Initiated in Gaborone, the capital of Botswana five years ago, GDSA is an African-led initiative that puts sustainability at the forefront of investment and economic development.
Chairman of GDSA, Botswana President Lt-Gen Dr Seretse Khama Ian Khama told a forum marking its fifth anniversary in Maun, Botswana that the vision of GDSA was to ensure nature was valued and respected for the present and future generations.
Botswana Minister of Environment, Natural Resources, Conservation and Tourism Mt Tshekedi Khama said his government would review its conservation funding components with a view to upscaling funding for GDSA activities.
He said GDSA would in future tighten the bonds between member countries working together for a common goal and vision.
Executive Director of UN Environment Mr Eric Solheim said it was important to explore future areas of cooperation between UN Environment and the GDSA in a bid to encourage Africa to look at ways in which tourism and renewable energy could be used in the continent's development.
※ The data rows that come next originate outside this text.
DFT results

crystal & space group & system & method & remark & result & lab value \\
\hline
zircon-type HfO₄Si & - & Alᵢ diffusion, singly positive & CCSD(T) embedded in RPA+ & this method missed its lab check & ΔEm for three-dimensional migration 1.95 eV & - \\
monoclinic HfO₂ & - & Arᵢ diffusion, net charge 0 & RPA+ on HSE06's orbitals & this method missed its lab check & migration energy within the (1 0 0) plane 2.70 eV & - \\
Al2O3 & C2/m & Cr migration by the interstitial mechanism, θ-phase, charge 0, unpaired electrons: 4 & HSE06 & - & barrier to migration in the [0 1 0] direction 0.11 eV & - \\
monoclinic O₂Zr & No. 14 & vacancy-mediated Cl diffusion on the O sublattice, triply positive & r2SCAN & - & migration barrier within the (1 0 0) plane 1.86 eV; highest saddle-point energy for solute jumps 1.55 eV; three-dimensional diffusion barrier (upper limit) 2.21 eV & - \\
anatase O₂Ti & - & Fᵢ diffusion, singly positive & r2SCAN & At the highest saddle the closed shell isn't the lowest electronic state; this method missed its lab check & migration energy within the (0 0 1) plane 2.72 eV & - \\
zinc-blende SZn & - & Nᵢ diffusion, singly negative & r2SCAN & this method missed its lab check & ΔEm for three-dimensional migration 1.49 eV & - \\
HfZrO4 & - & Na migration by the interstitial mechanism, ordered ferroelectric, charge +1 & HSE06 & this method missed its lab check & ΔEm ([1 0 0] direction) 2.01 eV & - \\
diamond-cubic Ge & No. 227 & Nᵢ diffusion, singly positive & HSE06 & The final single points moved r2SCAN's barrier by -0.13 eV, so it depends on the k-points, or on which electronic state a run finds & ΔEm for 3D migration 0.86 eV & - \\
wurtzite OZn & - & Inᵢ diffusion, triply positive & r2SCAN & r2SCAN's barrier changed by +0.34 eV from the smaller supercell to the larger, so it may not be converged in the cell's size; this method missed its lab check & migration energy within the (0 0 1) plane 1.35 eV & - \\
hexagonal La₂O₃ & No. 164 & Pᵢ diffusion, singly negative & r2SCAN & - & migration barrier within the (0 0 1) plane 1.07 eV; three-dimensional diffusion barrier (upper limit) 1.77 eV & - \\
diamond-cubic Si & No. 227 & Ruᵢ diffusion, net charge 0, unpaired electrons: 2 & r2SCAN & By the program's test, r2SCAN's top is a crossing of two electronic states, and not a smooth saddle & ΔEm for 3D migration 1.10 eV & - \\
zircon-type O₄SiZr & No. 141 & Mnᵢ diffusion, net charge 0, unpaired electrons: 3 & HSE06 & - & barrier to migration in the [0 0 1] direction 0.20 eV & - \\
wurtzite BeO & No. 186 & Geᵢ diffusion, net charge 0 & r2SCAN & - & migration barrier within the (0 0 1) plane 0.87 eV; three-dimensional diffusion barrier (upper limit) 1.00 eV & - \\
β-N₄Si₃ & - & Crᵢ diffusion, doubly positive, unpaired electrons: 4 & RPA+ on r2SCAN's orbitals & this method missed its lab check & ΔEm ([0 0 1] direction) 0.38 eV & - \\
Y3Al5O12 & - & Na migration by the interstitial mechanism, garnet, charge +1 & HSE06 & this method missed its lab check & ΔEm ([1 1̄ 1] direction) 0.45 eV & - \\
B3 BeTe & - & Beᵢ diffusion, ion charge: 2, path: the easiest & HSE06 on a learned potential's paths & - & migration barrier Em 0.22 eV & - \\
ordered zinc-blende Si₀.₅Ge₀.₅ & - & Liᵢ diffusion, singly positive & RPA+ on HSE06's orbitals & - & ΔEm for three-dimensional migration 0.57 eV & - \\
AlN & P63mc & Be migration by the vacancy mechanism, wurtzite, on Al's site, paired with a vacancy of Al, charge -4 & HSE06 & The guest and the vacancy have formal charges of one sign, so they may repel, and be kept together only by the definition & migration barrier within the (0 0 1) plane 2.14 eV; highest saddle-point energy for solute jumps 1.82 eV & - \\
4H-CSi & - & Zrᵢ diffusion, net charge +4 & HSE06 & this method missed its lab check & migration energy within the (0 0 1) plane 1.85 eV & - \\
hcp Ti & No. 194 & vacancy-mediated Zr diffusion on the Ti sublattice & r2SCAN & - & ΔEm for 3D migration 0.75 eV; highest saddle-point energy for solute jumps 0.29 eV; activation energy for diffusion (Ea) 2.91 eV; energy required to form a vacancy 2.34 eV; solute-vacancy binding energy (positive = attractive) 0.18 eV & Ti (β, Im-3m): activation energy of diffusion = 1.5351 eV (for Zr, above about 1200 C, radioactive tracer) \\
HfZr3O8 & P1 & O migration by the vacancy mechanism, charge: -2, path: the easiest & r2SCAN on a learned potential's paths & - & migration barrier Em 0.59 eV & - \\
O₈Sn₃Ti & No. 71 & vacancy-mediated O self-diffusion, ion charge: -2, path: the easiest & r2SCAN on a learned potential's paths & - & migration barrier Em 1.21 eV & - \\
zinc-blende TeZn & - & Niᵢ diffusion, net charge 0 & HSE06 & this method missed its lab check & ΔEm for three-dimensional migration 0.40 eV & - \\
CuAu-ordered InGaP2 & P-4m2 & In migration by the vacancy mechanism, charge: 3, path: the easiest & HSE06 on a learned potential's paths & - & migration barrier Em 1.67 eV & - \\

Senior Vice President, Africa Field Division at Conservation International with African regional headquarters in Nairobi Michael O'Brien-Onyeka expressed his organization’s readiness to work with member countries in organizing the Secretariat of GDSA and in helping oil the progress towards its visionary goals.
Ruud Jansen, Executive Secretary of the GDSA emphasized its validity five years from inception.
“The Sustainable Development Goals and the Paris Agreement have given the Declaration added value and urgency,” said Jansen.
The 12 GDSA countries include Kenya that was represented at the Maun forum.
Madagascar became the youngest member.